Work order: After finding the line with "Calculations on Sc4TeSe2" in the entries below, retype exactly each line from there through the line with "With r²SCAN, we obtain for SnNiCa", including that final line.

Information supplied:
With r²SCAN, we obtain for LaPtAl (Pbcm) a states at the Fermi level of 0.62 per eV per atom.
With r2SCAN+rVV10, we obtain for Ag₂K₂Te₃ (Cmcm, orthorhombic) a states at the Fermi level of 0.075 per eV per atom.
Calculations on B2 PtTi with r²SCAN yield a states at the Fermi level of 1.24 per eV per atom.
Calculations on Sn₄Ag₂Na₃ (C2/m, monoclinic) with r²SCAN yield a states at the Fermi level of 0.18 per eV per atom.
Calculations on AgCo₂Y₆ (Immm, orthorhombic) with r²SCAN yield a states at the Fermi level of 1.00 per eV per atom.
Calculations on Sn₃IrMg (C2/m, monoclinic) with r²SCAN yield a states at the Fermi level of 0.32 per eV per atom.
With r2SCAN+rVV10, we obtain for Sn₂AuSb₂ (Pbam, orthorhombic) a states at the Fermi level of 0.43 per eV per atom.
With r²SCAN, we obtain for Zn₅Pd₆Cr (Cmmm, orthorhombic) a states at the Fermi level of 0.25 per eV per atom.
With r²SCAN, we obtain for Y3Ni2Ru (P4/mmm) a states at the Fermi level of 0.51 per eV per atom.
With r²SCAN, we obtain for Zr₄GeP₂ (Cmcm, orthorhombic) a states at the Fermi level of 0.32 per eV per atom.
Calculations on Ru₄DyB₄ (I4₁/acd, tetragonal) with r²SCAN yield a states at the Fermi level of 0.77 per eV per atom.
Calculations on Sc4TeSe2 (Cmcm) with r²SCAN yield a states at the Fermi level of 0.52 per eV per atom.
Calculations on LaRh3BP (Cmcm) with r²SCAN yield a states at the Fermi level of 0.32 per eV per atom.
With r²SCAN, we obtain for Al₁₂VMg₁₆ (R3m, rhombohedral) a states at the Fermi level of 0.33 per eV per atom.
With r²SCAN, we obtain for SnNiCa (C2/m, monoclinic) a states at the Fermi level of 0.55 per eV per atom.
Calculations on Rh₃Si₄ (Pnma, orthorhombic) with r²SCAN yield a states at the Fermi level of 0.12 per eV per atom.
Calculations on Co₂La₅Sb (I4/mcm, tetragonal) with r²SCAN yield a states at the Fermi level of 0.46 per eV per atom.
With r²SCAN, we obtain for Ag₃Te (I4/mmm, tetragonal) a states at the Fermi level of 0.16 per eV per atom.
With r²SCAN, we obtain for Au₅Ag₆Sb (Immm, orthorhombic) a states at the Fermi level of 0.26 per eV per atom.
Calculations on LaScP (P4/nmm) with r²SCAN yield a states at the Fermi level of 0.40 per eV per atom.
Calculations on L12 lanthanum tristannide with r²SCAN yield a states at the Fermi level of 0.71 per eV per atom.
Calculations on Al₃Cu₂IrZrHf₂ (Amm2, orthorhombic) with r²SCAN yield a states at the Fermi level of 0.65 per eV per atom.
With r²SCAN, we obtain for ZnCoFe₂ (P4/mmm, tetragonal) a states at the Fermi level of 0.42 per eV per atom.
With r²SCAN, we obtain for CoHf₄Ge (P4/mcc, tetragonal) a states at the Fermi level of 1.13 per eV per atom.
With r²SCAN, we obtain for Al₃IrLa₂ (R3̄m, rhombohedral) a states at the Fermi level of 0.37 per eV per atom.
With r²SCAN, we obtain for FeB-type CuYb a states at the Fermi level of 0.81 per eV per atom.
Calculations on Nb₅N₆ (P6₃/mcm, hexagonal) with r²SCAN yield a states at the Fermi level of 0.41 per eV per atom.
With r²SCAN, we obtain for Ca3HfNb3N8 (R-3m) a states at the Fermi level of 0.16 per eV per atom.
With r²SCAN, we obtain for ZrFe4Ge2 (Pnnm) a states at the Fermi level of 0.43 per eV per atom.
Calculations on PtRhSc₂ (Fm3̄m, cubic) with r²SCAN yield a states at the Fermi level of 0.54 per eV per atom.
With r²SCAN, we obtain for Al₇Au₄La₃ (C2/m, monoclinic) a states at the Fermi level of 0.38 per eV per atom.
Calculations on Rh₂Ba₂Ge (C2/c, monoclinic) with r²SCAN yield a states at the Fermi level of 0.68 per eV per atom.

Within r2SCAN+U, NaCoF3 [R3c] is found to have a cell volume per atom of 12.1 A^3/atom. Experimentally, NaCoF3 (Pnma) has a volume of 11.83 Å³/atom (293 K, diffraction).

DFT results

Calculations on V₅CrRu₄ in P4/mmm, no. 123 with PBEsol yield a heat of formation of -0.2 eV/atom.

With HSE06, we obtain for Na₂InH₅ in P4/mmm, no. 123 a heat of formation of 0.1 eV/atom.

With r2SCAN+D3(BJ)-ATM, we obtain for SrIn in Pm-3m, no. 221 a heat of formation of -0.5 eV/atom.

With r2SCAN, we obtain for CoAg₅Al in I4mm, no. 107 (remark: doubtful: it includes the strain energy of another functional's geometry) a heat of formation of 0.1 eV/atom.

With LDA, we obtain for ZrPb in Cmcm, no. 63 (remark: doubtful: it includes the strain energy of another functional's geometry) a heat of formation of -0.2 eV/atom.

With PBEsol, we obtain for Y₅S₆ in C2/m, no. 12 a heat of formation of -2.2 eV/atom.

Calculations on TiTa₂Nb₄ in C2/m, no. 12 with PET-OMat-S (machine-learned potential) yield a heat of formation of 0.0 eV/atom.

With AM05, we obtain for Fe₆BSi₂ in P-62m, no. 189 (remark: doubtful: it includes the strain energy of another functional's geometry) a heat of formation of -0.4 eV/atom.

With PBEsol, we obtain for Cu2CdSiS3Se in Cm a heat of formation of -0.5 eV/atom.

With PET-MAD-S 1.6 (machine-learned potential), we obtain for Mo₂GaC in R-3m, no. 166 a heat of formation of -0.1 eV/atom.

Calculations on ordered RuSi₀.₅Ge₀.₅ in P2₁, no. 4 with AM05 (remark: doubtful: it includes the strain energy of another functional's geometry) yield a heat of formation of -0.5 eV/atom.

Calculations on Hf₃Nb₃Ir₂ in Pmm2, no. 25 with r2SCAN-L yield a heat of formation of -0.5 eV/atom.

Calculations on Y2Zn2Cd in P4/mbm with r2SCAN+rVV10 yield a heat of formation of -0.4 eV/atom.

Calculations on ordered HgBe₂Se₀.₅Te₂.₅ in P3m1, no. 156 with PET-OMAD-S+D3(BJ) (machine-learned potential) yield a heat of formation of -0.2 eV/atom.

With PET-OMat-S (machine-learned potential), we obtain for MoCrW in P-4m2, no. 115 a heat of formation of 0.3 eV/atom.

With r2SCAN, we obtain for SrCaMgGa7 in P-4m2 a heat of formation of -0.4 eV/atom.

Solved exercise:
Calculations on Sc4TeSe2 (Cmcm) with r²SCAN yield a states at the Fermi level of 0.52 per eV per atom.
Calculations on LaRh3BP (Cmcm) with r²SCAN yield a states at the Fermi level of 0.32 per eV per atom.
With r²SCAN, we obtain for Al₁₂VMg₁₆ (R3m, rhombohedral) a states at the Fermi level of 0.33 per eV per atom.
With r²SCAN, we obtain for SnNiCa (C2/m, monoclinic) a states at the Fermi level of 0.55 per eV per atom.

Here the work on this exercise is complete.